I haven't done a good job linking to PRs for the implemented parts, the uninit array API was enabled with this PR.

I left this open just because not all options are implemented.

Which are still unimplemented? Alignment and generation?

Reading through that PR I wonder how strong GC_ALLOC_FLAGS.GC_ALLOC_ZEROING_OPTIONAL is, the added docs don't (yet) say anything about that. .

I assume this isn't closed yet since the API is planned to be extended and not all methods have been added yet.

Edit: you already said so ;)

@tannergooding yes.

@Maoni0, thanks for the link! I scanned through the discussion, is the decision "yes or no initialization" purely based on the 256 bytes threshold? Or is the CLR fee to init anyway unless it can determine it's safe? (but since it's only value types, I assume it's always safe?)

"yes or no initialization" purely based on the 256 bytes threshold?

This threshold is a performance optimization. The current implementation of the no-zero init path has non-trivial fixed overhead, and so it is only profitable for larger arrays. This threshold is implementation detail and can change in future.

Or is the CLR fee to init anyway unless it can determine it's safe?

The memory can be zero-inited anyway for number of reasons. Zero-initialization is required for corectness, the the memory was zero-initialized already, OS zero initialized it, ... .

@jkotas,thanks, I'll have to measure for the given use cases and see what it does.

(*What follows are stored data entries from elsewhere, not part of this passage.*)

[ωB97X-D3(BJ)] the gas-phase oxidative addition Rh(acac)(cod) + NH3 → RhH(acac)(NH2)(cod), acac: acetylacetonate, cod: 1,5-cyclooctadiene: net charge on the Rh atom in reactant 1 by Hirshfeld partitioning = 0.34 e, separation between the N and H atoms of the second reactant's reacting bond = 1.01 Å, second-reactant Mayer bond order for the N–H bond that undergoes reaction = 1.00, q(N) (Hirshfeld, second reactant) = -0.33 e
[r²SCAN+rVV10] dried amorphous SiO2, with strained, exposed Si and 1.4 free OH per nm², N atom (in C2H6N; bonded to 2 C, and to Si of the surface) of reacted SiH(NMe2)3 (split into C4H13N2Si (on O) and C2H6N (on Si)), coverage 0.69 per nm² (remark: one small patch, and a learned potential made the glass; the surface is metastable, as it has a lower form; other products may be lower): length of the N–C bond = 1.45 Å, distance from adsorbate N to the bonded surface Si atom = 1.69 Å, height h above the top non-H atom of the adsorbate-free slab = 0.0 Å
[r²SCAN+rVV10] non-polar orthorhombic (Pbcn) HfO2 with Fe on 12.5% of the cation sites and compensating vacancies on 3.12% of the O sites, stress-free, one quasi-random Hf28Fe4O62 cell: mean Fe charge state from Bader partitioning, positive for electron loss = 1.86 e, mean Hf charge state from Bader partitioning, positive for electron loss = 2.73 e, mean O charge state from Bader partitioning, positive for electron loss = -1.35 e
[LAK on r²SCAN geometries] a-InGaZnO (In:Ga:Zn = 3:1:2), metal with the most spin at an O vacancy (charge +1) (remark: not checked against measurements; a learned potential made the glass; the isotropic part lacks core polarization; such forms are almost never the stable ones; most sites may ionize in a larger cell): isotropic ¹¹⁵In hyperfine coupling (mean over 10 sites where that is In) = 3279 MHz, minimum isotropic ¹¹⁵In hyperfine coupling constant among 10 sites where that atom is In = 1599 MHz, maximum ¹¹⁵In a_iso across the 10 sites where that metal is indium = 5934 MHz, scatter (1σ) of the isotropic ¹¹⁵In hyperfine coupling (over 10 sites where that is In) = 1382 MHz
[harmonic transition-state theory on rev-vdW-DF2] reaction SiH3I* → SiH2I* + H* on Si-terminated ZrSi2(021) (axes c < a < b) (remark: this method missed its lab check on barriers): log10(kf/s⁻¹) at 200 °C = 11.3, log10(kf/s⁻¹) at 300 °C = 11.6, log10(kf/s⁻¹) at 400 °C = 11.8, log₁₀(k_−1/s⁻¹), reverse step, per site with θ = 1 for each reacting adsorbate, T = 300 °C = 0.9, log10 γ at 300 °C, γ = reaction probability per gas-surface collision = -0.3
[DFT-r2SCAN] C in Fd-3m, O on C's site, charge -2 (remark: such values missed their lab check): ΔEB(C 1s) relative to the perfect crystal (initial state, mean of 2 atoms 1.4 Å from the defect centre) = -0.22 eV, initial-state C 1s BE shift vs. pristine bulk (one atom at 2.1 Å from the defect center, lower-valued of 2 distinct environments there) = -5.28 eV, initial-state C 1s core-level shift (CLS, binding-energy scale) from pristine bulk for one atom in the shell 2.1 Å from the defect center, higher in value of the shell's 2 site classes = -5.15 eV, ΔEB(C 1s) relative to the perfect crystal (initial state, mean of 4 atoms 2.3 Å from the defect centre) = -1.35 eV, ΔEB(C 1s) relative to the perfect crystal (initial state, mean of 2 atoms 2.5 Å from the defect centre) = -1.15 eV, initial-state C 1s core-level binding energy shift relative to the pristine crystal, averaged over 2 atoms at 2.6 Å from the defect center (lower value of 2 inequivalent site types at that distance) = -1.94 eV
[scalar-relativistic r²SCAN] an isolated pair of neutral Ge and Tl atoms, lowest electronic state found, spin-unrestricted: number of unpaired electrons (nα − nβ) at r = 0.9 Å = 1, number of unpaired electrons (nα − nβ) at r = 1 Å = 1, number of unpaired electrons (nα − nβ) at r = 1.1 Å = 1, number of unpaired electrons (nα − nβ) at r = 1.2 Å = 1, number of unpaired electrons (nα − nβ) at r = 1.3 Å = 1, number of unpaired electrons (nα − nβ) at r = 1.4 Å = 1
[transition-state theory on HSE06-D3(BJ)//r²SCAN+rVV10] amorphous Al2O3 with 7.2×10¹⁴ OH/cm², reaction O-H* + RuCpEt(CO)2 → O-Ru(C5H5)(CO)2* + C2H6 (RuCpEt(CO)2 = dicarbonyl(cyclopentadienyl)(ethyl)ruthenium), 1.11 nm² periodic slab, gas held at 10 Pa (remark: r2SCAN+rVV10 missed its lab check on sticking probabilities; includes a surface proton's move; one patch of a glass that a learned potential made; the saddle may be that of another motion; the slab has a lower form; with estimated vibrations): log10 of the forward rate constant from the adsorbed state (s⁻¹) at 250 °C = -4.1
[DFT-r2SCAN] a-InZnO (In:Zn = 1:2), O atom (bonded to 1 In and 2 Zn; 3.74 Å from the defect) at interstitial H (charge -1; as a hydroxyl; nearest metals Zn at 2.5 Å, Zn at 2.5 Å, In at 2.5 Å, Zn at 2.6 Å and Zn at 2.8 Å) (remark: such values missed their lab check; a learned potential made the glass; metals trap two of the electrons, and in HSE06 such forms are almost never as stable as charge +1): ¹⁷O quadrupole coupling C_Q (eQV_zz/h) = 3.47 MHz, electric field gradient asymmetry parameter = 0.66
[PBE0-D3(BJ)//ωB97X-D3(BJ)] gas-phase dissociative ionization e⁻ + Ti(CH2SiMe3)Cl3 → Ti(CH2SiMe3)Cl2⁺ (rearranged) + Cl + 2 e⁻ (remark: not checked against measurements): thermodynamic threshold (T = 0 K) = 10.86 eV
[optB88-vdW//rev-vdW-DF2] the reaction SiCl2I2* → SiCl2I* + I* on Si-terminated C54-TiSi2(111) (remark: not checked against measurements): reaction energy relative to isolated adsorbed species, without coadsorbate interactions = -1.12 eV
[r²SCAN+rVV10] amorphous hydrogenated silicon carbonitride (a-SiCN:H) containing 21 at.% hydrogen (Si46N32C26H28 model), reaction Si-C + H2O → Si-OH + H-C of one molecule with one Si-C bond, at one 1.92 Å bond picked for a low transition state, with the attacked Si bonded to 2 N and 2 C, and the leaving C to 1 H and 3 Si at angles of 84°, 111° and 113° to the bond, before the molecule comes (remark: the glass is a bond-switching model): QTAIM charge of the attacked Si center = 2.89 e, q_Bader(leaving C) = -2.12 e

Calculated properties

Task: estimate the PBEsol result for AlGa2LuO6 (R3, #146) (remark: doubtful).
Answer: mean distance from the Lu site to its 6 nearest neighbours 2.190 Å

Task: estimate the MACE-MPA-0 (machine-learned potential) result for ordered Ga0.75Al0.25Sb (Cm, #8).
Answer: volume 29.8 Å³ per atom

Task: estimate the r2SCAN result for Li2I3 (R-3c, #167).
Answer: density of states within about 0.2 eV of the Fermi level 0.952 states/eV per atom

Q: What does MEAM (force field) give for Ni2Pd (P-3m1, #164) ([0001] axis strained by +2%, remaining dimensions unchanged)?
A: The energy relative to the unstrained cell is 4.577 meV/atom and the uniaxial stress, positive in tension is 5.719 GPa.

Task: estimate the PET-OMAD-S (machine-learned potential) result for InTaS2 (P-6m2, #187) ([1-100] axis strained uniaxially by +1.5%).
Answer: volume 20.3 Å³ per atom

Task: estimate the PET-OMat-S (machine-learned potential) result for a two-dimensional crystal of Bi2SnTe4.
Answer: energy of formation -0.25 eV per atom

Q: What does PBE give for AlFeLa2O6 (I4/m, #87) (+1.5% equibiaxial strain in (110)) (remark: doubtful: the cells may be in different spin or electronic states, so their differences needn't come from the stated change)?
A: The largest spin moment on one atom is 3.972 μB, the energy relative to the unstrained cell is -49.96 meV/atom and the mean in-plane stress, positive in tension is 1.616 GPa.

Experimentally, Ni2In (P63/mmc) at ambient pressure has a volume of 12.97 Å³/atom (diffraction).
Q: What does PET-OMat-S (machine-learned potential) give for hexagonal Ni2In (P63/mmc) (at 4.5 GPa)?
A: The volume is 13.6 Å³ per atom.

Q: What does PBE+D3(BJ) give for ordered W0.5Mo0.5S1.5Se0.5 (P3m1, #156)?
A: The lattice constant a is 3.180 Å, the lattice constant c is 12.26 Å, the density is 7.036 g/cm³ and the mean distance to the nearest neighbour is 2.425 Å.

Task: estimate the EAM (force field) result for Ni3Pb2 (R-3m).
Answer: lowest optical phonon at the zone centre (negative if imaginary) 43.06 cm⁻¹

In the lab, unstrained AlPO4 (P3221) shows an electronic permittivity of 2.32 (in the basal plane, optical value quoted from Weber's handbook). In the lab, unstrained AlPO4 (cristobalite type) shows a refractive index of 1.465 (at 589 nm).
Q: What does r2SCAN+D4 give for aluminium orthophosphate (I-4, #82) (+1% equibiaxial strain in (001))?
A: The mean electronic relative permittivity is 2.077, the long-wavelength refractive index (mean over directions) is 1.441 and the birefringence (extraordinary less ordinary index) is 0.001.

Task: estimate the CHGNet 0.3.0 (machine-learned potential) result for Sc2RuFeO6 (R3).
Answer: lowest optical phonon at the zone centre (negative if imaginary) 138.3 cm⁻¹

Task: estimate the PBEsol result for B2 TiCu (Pm-3m) (started as P4/mmm).
Answer: density of states within about 0.2 eV of the Fermi level 1.917 states/eV per atom and mean Fermi velocity 1.922 10⁵ m/s

Q: What does SevenNet-l3i5 (machine-learned potential) give for SnOSe (P213) (remark: without LO-TO splitting)?
A: The top optical phonon is 364 cm⁻¹.

Task: estimate the PET-OMAD-S (machine-learned potential) result for AgCu2Sn (P-6m2) (-0.8% biaxial strain in the (0001) plane).
Answer: energy relative to the unstrained cell 0.848 meV/atom and mean in-plane stress, positive in tension -0.990 GPa

Task: estimate the PBE+U result for GeVFeO4 (P212121, #19).
Answer: volume 12.1 Å³ per atom

Task: estimate the PBE+D3(BJ) result for Ga2B4N5As (P3m1, #156) (under 0.5 GPa pressure).
Answer: calculated band gap 0.00 eV

Experiment gives Si0.5Ge0.5 (alloy, amorphous) an optical gap of 1.45 eV (film, hydrogenated a-Si,Ge:H, about 50 at.% Ge, glow discharge, Tauc plot).
Task: estimate the optB86b-vdW result for zincblende Si0.5Ge0.5 ([111] axis strained uniaxially by +2%).
Answer: calculated band gap 0.54 eV

Task: estimate the PBEsol result for a two-dimensional crystal of TiSSe (same cell size and shape as SnSSe).
Answer: ionization potential 6.12 eV

When Cd2CaSb2 (P-3m1) is measured, the volume is 28.44 Å³/atom (diffraction).
Task: estimate the r2SCAN result for Cd2CaSb2 (P-3m1, #164).
Answer: volume 29.1 Å³ per atom

Q: What does PBE give for NiPdPtFe (Pmmm, #47) ([010] axis strained uniaxially by +2%)?
A: The volume is 13.7 Å³ per atom.

Task: estimate the PBEsol result for NdNiPdAl3 (P63/mmc) (-1.5% biaxial strain in the (0001) plane, other dimensions held) (remark: doubtful).
Answer: density of states within about 0.4 eV of the Fermi level 1.681 states/eV per atom, spin polarisation near the Fermi level 65.99 % and energy relative to the unstrained cell 28.14 meV/atom

Task: estimate the PBEsol result for TaMo2CuAl7 (Cm).
Answer: energy of formation -0.23 eV per atom

Task: estimate the HSE06@PBE result for SnGe2Te3 (Immm, #71).
Answer: calculated smallest direct gap 0.347 eV

Q: What does PBEsol give for karrooite (magnesium dititanate) (Cmcm, #63)?
A: The hole mass (harmonic mean over directions) is 1.048 m_e.

Task: estimate the r2SCAN result for KLaSn2O6 (P4/mmm) (+3% biaxial strain in the (001) plane).
Answer: volume 14.0 Å³ per atom

Task: estimate the PBEsol result for ordered Mg0.5Zn0.5SiO3 (Cm, #8) ([010] axis strained uniaxially by +2%).
Answer: energy relative to the unstrained cell 3.599 meV/atom and uniaxial stress, positive in tension 5.765 GPa

Q: What does RPBE give for AlCuIrRu (P4mm, #99)?
A: The energy of formation is -0.18 eV per atom.

Task: estimate the GW (G0W0 from PBEsol) result for ordered ZnSn0.5Si0.5O3 (R3, #146).
Answer: calculated band gap 3.49 eV

In experiments on NaF (villiaumite, cubic, Fm-3m), the density is 2.79 g/cm³.
Task: estimate the PBE result for NaF (Pm-3m).
Answer: density 2.976 g/cm³, mean distance to the nearest neighbour 2.478 Å, lattice constant a 2.861 Å and mean distance from the F site to its 8 nearest neighbours 2.478 Å

Task: estimate the Tersoff (force field) result for ordered Ge0.75Si0.25 (C2/m, #12) (-1% equibiaxial strain in (001)) (remark: without LO-TO splitting).
Answer: top optical phonon 505 cm⁻¹

Q: What does r2SCAN give for Ru2FeSn (Fm-3m) (remark: doubtful: it includes the strain energy of another functional's geometry)?
A: The energy of formation is -0.10 eV per atom.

Computed values

We ran DFT (PBEsol) on YInN [P3m1, no. 156] (superlattice with a 2 + 2 repeat) and found that its atomic volume is 17.9 Å^3/atom. When Mn4Fe2AlGa [Pmmm, no. 47] (superlattice with a 1 + 1 repeat) is calculated with PET-OMat-S (machine-learned potential), the atomic volume is 12.3 Å^3/atom. We ran PET-OMat-S (machine-learned potential) on CoB [Pnma, no. 62] and found that its atomic volume is 7.8 Å^3/atom. Experiment gives CoB (Pnma) a volume of 7.86 Å³/atom (diffraction). We ran r²SCAN+SOC on Nb3S [Pm-3n] and found that its atomic volume is 16.1 Å^3/atom. We ran DFT (PBEsol) on Ba4Hg3Ga [Pmm2, no. 25] and found that its atomic volume is 35.2 Å^3/atom. We ran DFT (PBEsol) on Co2NiCuAl4 [Pmm2, no. 25] and found that its atomic volume is 11.7 Å^3/atom. When Cs2MoI3Br3 [P-3m1, no. 164] (superlattice with a 2 + 2 repeat) is calculated with r2SCAN meta-GGA, the atomic volume is 39.4 Å^3/atom. When AgAu [P4/nmm, no. 129] (superlattice with a 2 + 2 repeat) is calculated with DFT (PBEsol), the atomic volume is 16.9 Å^3/atom. We ran DFT (PBEsol) on Ba2La2Cu2Se3S3 [P-1] (2 + 2 superlattice) and found that its atomic volume is 26.7 Å^3/atom. When Sr2Ca2NiCo3 [Pm, no. 6] (superlattice with a 2 + 2 repeat) is calculated with DFT (PBEsol), the atomic volume is 22.9 Å^3/atom. When ScSb [P6_3/mmc, no. 194] is calculated with DFT (PBEsol), the atomic volume is 24.8 Å^3/atom. When ScSb (Fm-3m) is measured, the volume is 25.14 Å³/atom (diffraction). We ran PET-OMat-S (machine-learned potential) on Sc3B [R-3m, no. 166] and found that its atomic volume is 20.8 Å^3/atom. When RhPtAg [P2/c, no. 13] (superlattice with a 2 + 2 repeat) is calculated with MACE-MPA-0 (machine-learned potential), the atomic volume is 15.8 Å^3/atom. We ran r²SCAN+D3(BJ) on MgAgP [P4/nmm, no. 129] and found that its atomic volume is 17.3 Å^3/atom. When TiNbCu4Al2 [P4/mmm, no. 123] (superlattice with a 2 + 2 repeat) is calculated with DFT (PBEsol), the atomic volume is 13.5 Å^3/atom. We ran DFT (PBEsol) on Ti2ON [P-62m, no. 189] (superlattice with a 2 + 2 repeat) and found that its atomic volume is 10.2 Å^3/atom. We ran r²SCAN+SOC on Hf4AgHgN2 [P-3m1] (2 + 2 superlattice) and found that its atomic volume is 16.3 Å^3/atom. We ran r2SCAN meta-GGA on Y2Ag2SiGe [P-3m1] (2 + 2 superlattice) and found that its atomic volume is 21.0 Å^3/atom. When FePtCo2Pd8 [Pm, no. 6] is calculated with DFT (PBEsol), the atomic volume is 13.8 Å^3/atom. We ran MACE-MPA-0 (machine-learned potential) on Mn2FeCo [C2/m, no. 12] (superlattice with a 2 + 2 repeat) and found that its atomic volume is 10.6 Å^3/atom. We ran DFT (PBEsol) on HfZrTiRuN4 [P2/m, no. 10] (superlattice with a 1 + 1 repeat) and found that its atomic volume is 10.5 Å^3/atom. We ran DFT (PBEsol) on Ti4Ni3Pt3 [Amm2] (1 + 1 superlattice) and found that its atomic volume is 14.0 Å^3/atom. When Cu2Al3 [P-3m1, no. 164] is calculated with DFT (PBEsol), the atomic volume is 14.5 Å^3/atom. When Al2Te3 [I4_1md, no. 109] is calculated with HSE06 hybrid DFT, the atomic volume is 35.9 Å^3/atom. When AlGaTeSSe [Pc, no. 7] (superlattice with a 2 + 2 repeat) is calculated with HSE06 hybrid DFT, the atomic volume is 28.9 Å^3/atom. We ran r2SCAN meta-GGA on Na2Cu2BrClI2 [P3m1, no. 156] (superlattice with a 1 + 1 repeat) and found that its atomic volume is 29.8 Å^3/atom. When Ag2InGaO4 [P2/m, no. 10] (superlattice with a 1 + 1 repeat) is calculated with r2SCAN meta-GGA, the atomic volume is 13.4 Å^3/atom. We ran PET-OMAD-S (machine-learned potential) on Ti2As [I4/mmm, no. 139] and found that its atomic volume is 15.5 Å^3/atom. When HfZrRh2Pd2Ag2 [Pmmm, no. 47] (superlattice with a 2 + 2 repeat) is calculated with SOGGA, the atomic volume is 15.6 Å^3/atom. When C15 NbCr2 [Fd-3m] is calculated with revTPSS, the atomic volume is 13.5 Å^3/atom. Experimentally, NbCr2 (Fd-3m) has a volume of 14.13 Å³/atom (diffraction). We ran r2SCAN meta-GGA on Cr2Mn3Al [P4/mmm, no. 123] and found that its atomic volume is 11.2 Å^3/atom. When HfZrTiN [Cm, no. 8] (superlattice with a 2 + 2 repeat) is calculated with SevenNet-0 (machine-learned potential), the atomic volume is 16.7 Å^3/atom.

The current implementation of the no-zero init path has non-trivial fixed overhead

I would've expected that zeroing memory would mean: reserve/commit a chunk of memory, and init. And that without zeroing, the last step would be skipped. I guess it's not so simple as it seemed to me at first.

Zero-initialization is required for corectness

I see that for ref types, but not value types. I mean, they can certainly be invalid values for the type (DateTime comes to mind), but not "incorrect" from a GC point of view. I'd expect the rules here to match the SkipInitLocals flag, generally speaking.

I should experiment to get a better understanding :).

I see that for ref types, but not value types

Value types can contain reference type fields. For example, struct { int id; string name; } needs zero initialization because of the name field. In theory, you can avoid zero-initializating id field in this case, but it is much easier and faster to zero initialize everything in cases like this one. SkipInitLocals works the same way.

Thanks, I should've been more specific and say "unmanaged" types. I meant a value type for which no members are reference types at any depth.

This behavior is how I would expect it, sounds perfect!

Moving to Future as this is not required for 5.0 as far as i can see.

@jkotas @Maoni0 considering that .NET 6 will be LTS, any chance the alignment feature can get some priority to make it into that release?

It's quite useful for library developers working with SIMD. I'm commenting wearing ImageSharp 🎩, but could be handy for ML.NET folks, and a wide range of other libs in the ecosystem.